Ignoring the Bork and Thomas clown-show hearings, you should check out the Senate vote totals re: party split line for candidates nominated by opposite party presidents:

Thomas, nominated by R: 52-48
Ginsburg, nominated by D: 96-3, 1 not voting

Breyer, nominated by D: 87-9, 4 not voting

Roberts, nominated by R: 78-22

Alito, nominated by R: 58-42

Sotomayor, nominated by D: 68-31

Kagan, nominated by D: 63-37
Gorsuch, nominated by R: 54-45

Kavanaugh, nominated by R: 50-48
I've long been a firm believer that elections have consequences and that presidents should get to nominate qualified people to SCOTUS who share their interpretation of law.
But starting with Bork, it became apparent that a number of Democrats did not share that view, believing instead that they should determine who sits on the Court, regardless of who is president.
This also impacts the lower courts. See also Estrada's treatment.

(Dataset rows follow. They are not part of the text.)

According to ML-DFT (r2SCAN), triclinic SrAl2ZrO6 [P-1] has a predicted energy band gap of 5.15 eV.

According to ML-DFT (r2SCAN), monoclinic FrY(BH4)4 [Cm] has a G of 5.1 GPa.

According to ML-DD-RSH-CAM, N incorporated on the O sublattice (N_O) in orthorhombic CsTaB2O6 [Pmn2_1] (remark: further charges may be stable) has a transition level ε(-1/0) measured from the VBM of 3.83 eV.

According to ML-DFT (r2SCAN), a-HfO2 covered by crystalline Nb3TaC4 (remark: a learned potential made the glass; this method failed a lab check) has a Φ_m,eff of 4.05 eV.

According to ML-r2SCAN+rVV10 with HSE06 band edges, Cd (0001)/Ta3N5 (011) has an n-type Schottky barrier height of -0.03 eV.

At the ML-HSE06+SOC level, Ge/AlP0.75Sb0.25 on In0.75Al0.25As(001) (remark: this method failed a lab check) shows a valence band offset E_v(first layer) − E_v(second layer) of 0.88 eV.

At the ML-r2SCAN and HSE06 level, tetragonal Ca3Mn3P3ClF2 [P4/nmm] shows a static k value of 15.4.

At the ML-DFT (r2SCAN) level, the orthorhombic YPdAg4 (100) surface [Cmcm] shows a surface formation energy of 1.08 J m⁻².

According to ML-r2SCAN+rVV10 with HSE06 band edges, delafossite PtCoO2 (01-12) on monoclinic MgWO4 (010) (remark: this method failed a lab check) has an n-type Schottky barrier height of 1.22 eV.

According to ML-r2SCAN and r2SCAN+rVV10, trigonal As2S3 [P-3m1] has an electronic part of the relative permittivity (ε_el) of 17.5.

According to ML-DFT (r2SCAN), the hexagonal Sr10V6O25 (10-11) surface [P-6] has an ionization energy of 4.99 eV.

According to ML-r2SCAN+rVV10, amorphous SiO2-Ta2O5 (molar ratio 76.5:23.5) (remark: a learned potential made the glass) has a Young's modulus (Y) of 70 GPa.

According to ML-r2SCAN+rVV10, hexagonal ScPd2Ga [P6_3/mmc] has a compression modulus of 137 GPa.

According to ML-HSE06+SOC, the interface of In0.5625Al0.0625Ga0.375As with GaAs0.5Sb0.5, pseudomorphic on AlAs0.375Sb0.625(110) (remark: this method failed a lab check) has a valence band offset E_v(first layer) − E_v(second layer) of -0.39 eV.

At the ML-r2SCAN+rVV10 level, TiN (001)/BeAl2O4 (101) (remark: this method failed a lab check) shows a work of separation W_sep of 1.32 J m⁻².

According to ML-hybrid DFT (HSE06), triclinic C14H10ClN3O4 [P-1] has a predicted energy band gap of 2.90 eV.

According to an ML model of the study of adsorption in HSE06+D4 (starting from r2SCAN's structures), the tetragonal Pd5InSe (101) surface [P4/mmm] has a CH3 adsorption energy (HSE06+D4) of 0.52 eV.

At the ML-r2SCAN with HSE06 band edges level, ZrIr2 on top of Si (110) (remark: this method failed a lab check) shows an n-type Schottky barrier height of 0.51 eV.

Anyway, you'll notice the bipartisan vote totals across party lines slowly diminishing over time, with a dramatic shift in Senate Democrat votes first.
Not so oddly, Republicans finally started responding in kind. Harry Reid killing the filibuster for non-SCOTUS courts opened the door for what happened with Gorsuch and Kavanaugh and, I suspect, will happen within the next few weeks.
SCOTUS is not supposed to be all powerful, nor is it supposed to make laws. It determines constitutionality of laws and their applicability, or something something more lawyerese, but I think it's close enough.
I blame Congress, both parties, for allowing this to happen. They could remove things from judicial purview, but choose not to do so. They also refuse to change the laws, waiting for SCOTUS to do it for them. "Welp, it's out of my hands."
Anyway, having a Court opening 6 weeks before the election is so 2020. Welcome to Thunderdome.